Gabrielsson declined our request for an interview. But she has spoken out publicly against the Larssons.
"She said that she knows more what Stieg wanted to do with his legacy, with this money, than either of you," Moriarty said.
"Yeah. Well, maybe so, but someone have to take care of this," said Joachim. "She don't want to work with us. So that's her choice."
There's another mystery that Eva Gabrielsson refuses to clear up: Whether Stieg Larsson wrote another book before he died. Larsson told friends one did exist, but none of them had seen it.
Well, we can now confirm: There is an unpublished manuscript!
When asked if he'd read it, Erland Larsson said, "I hold it for a couple of seconds."
Joakim said the book was not completed: "I got the e-mail from Stieg ten days before he died where he wrote 'Book number four is nearly finished.'"
But according to brother Joakim, it really isn't the FOURTH book of the 10 volumes Stieg hoped to write in the series.
"To make it more complicated, this book number four, that's book number five, because he thought that was more fun to write than book number four."

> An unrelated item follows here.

{"compound": "CoZn₇", "space_group": "Cm", "method": "ML-r2SCAN", "interband ε_2 at 1.25 eV": 37.3}
{"compound": "InGa₂Ge₂", "space_group": "I4/mmm", "method": "ML-r2SCAN", "interband ε_2 at 1.25 eV": 43.8}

"So actually, the book we all keep calling four," Moriarty said, "you think is actually -"
"Book number five."
"The fifth in his series?"
"Yeah," said Joakim.
Erland Larsson last saw the manuscript just days after his son died. Now it's in the hands of Eva Gabrielsson.
And the two sides are now at a stalemate.
The Larssons say they won't publish the book even if it surfaces.
All this real-life family drama seems to have only fueled sales of Larsson's books, as fanatic readers take sides.
"What do you think Stieg would think of the conflict that has occurred between the woman he loved and lived with and his father and brother?" Moriarty asked.
"Well of course, it's a tragedy," said Poohl. "And Stieg would have looked at it the same way. Stieg never cared for money, so I guess he wouldn't have understood the situation."
Steig Larsson, who in life never made more than $30,000 a year, has achieved in death what most authors only dream of. He is now a world famous writer . . . who's left his readers desperate for more.